3 May 2011

 

Hale-Bopp photographed at 30.7 AU!

 

Who doesn't remember that magnificent comet that lit up the skies during the first months of 1997, becoming one of the most spectacular of the last century? It was comet Hale-Bopp (C/1995 O1), and only those that didn't see it will not remember it.
As always happens, once the comet was no longer visible to the naked eye it slipped out of the attention of the media, and the general public heard no more of it. However, some researchers continued to follow it in its huge orbit (it takes 2,500 years to complete), among them, a team lead by Gyula M. Szabó, whose results have been published in Astronomy & Astrophysics.
They imaged the comet at red wavelengths using the ESO 2.2 metre telescope at La Silla, Chile. The most impressive thing about the Hale-Bopp images (above and to the right, taken in December 2010) is the huge distance at which the comet was photographed, 30.7 astronomical units, well beyond the orbit of Neptune, the greatest distance at which a comet has ever been observed.
The comet appeared star-like and had a magnitude of 23.3. Its angular diameter was less than 1.9 arcseconds, without any clear evidence of a coma or tail (with a surface brightness higher than 26.5 magnitude per square arcsecond), beyond 2.5 arcseconds (equivalent to 55 thousand km at that distance).
It looks as though there is no longer any cometary activity, as might have been expected for an object so far from the Sun. However, some doubt remains, because although the reflecting surface area has been estimated to be 485 km2 if the nucleus has an albedo of 4% (typical of an inactive nucleus), which is 9 times less than measured in 2007, also by Szabó and colleagues, it would imply a diameter of 60-65 km for the nucleus.
This is much larger than the previously accepted value of 35 km. So, either the nucleus has a much higher albedo of 13%, which would be difficult to explain, or there is a residual, low level activity.

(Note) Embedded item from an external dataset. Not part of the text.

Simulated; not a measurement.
{"formula": "Sr2MgSnO5", "space_group": "Cmc2_1", "property": "Bader charges", "method": {"name": "r²SCAN, with Bader's analysis of the density", "program": "our DFT code", "known_error": "In our tests on over 100 crystals, our DFT code's and VASP's mean charges of an element differed by 0.01 e in the median, and by about 0.3 e at most, in perchlorates, where our DFT code's match a calculation with all the electrons."}, "notes": ["Sites are numbered by element in the order of the structure's list, and are given only where an element's atoms differ by 0.05 e or more.", "A Bader charge is not an oxidation state: in a salt it's usually smaller, and in an alloy it also counts how the atoms share the space.", "Our own script averages the atoms' charges, and gives any maximum of the density on a bond between two like atoms of a non-metal or metalloid to those atoms.", "The values leave out spin–orbit coupling.", "The remaining notes are on the crystal's structure and ground state.", "The gap in r²SCAN is typically 20 to 30% too narrow, by our tests."], "structure": {"cell": {"a": 3.326, "b": 13.493, "c": 11.055}, "sites": [["Sr", "4a", 0, 0.0913, 0], ["Sr", "4a", 0, 0.1382, 0.3762], ["Mg", "4a", 0, 0.4681, 0.2242], ["Sn", "4a", 0, 0.2161, 0.6567], ["O", "4a", 0, 0.064, 0.6375], ["O", "4a", 0, 0.2747, 0.0297], ["O", "4a", 0, 0.3069, 0.2744], ["O", "4a", 0, 0.3667, 0.6795], ["O", "4a", 0, 0.4945, 0.8922]], "relaxed_in": "r²SCAN", "starting_structure": "a calculated one from the Alexandria database"}, "values": {"mean_charges_e": {"Sr": 1.58, "Mg": 1.73, "Sn": 2.43, "O": -1.46}, "charges_of_unlike_sites_e": {"O1": -1.52, "O2": -1.39, "O3": -1.41, "O4": -1.45, "O5": -1.55}, "mean_basin_volumes_Å3": {"Sr": 16.2, "Mg": 4.9, "Sn": 10.7, "O": 15.2}}, "ground_state": {"method": "r²SCAN", "program": "our DFT code", "energy_above_hull_meV_per_atom": 108, "magnetic_order": "none"}, "run_times": {"this_property": ["Our DFT code, r²SCAN single point with Bader charges (18 atoms, 180 k-points): 48 s on 4 vCPUs (AMD EPYC)."]}}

This might be limited to just a single "hot spot", although "hot" would be a bit of an exaggeration given the current temperature of the comet is actually 50-53 K, about -220°C.
This temperature interval may in fact be just that which signals the transition between an inactive and an active nucleus, and is of great interest because the jets that emerge from cometary nuclei when they become active can modify their trajectory around the Sun.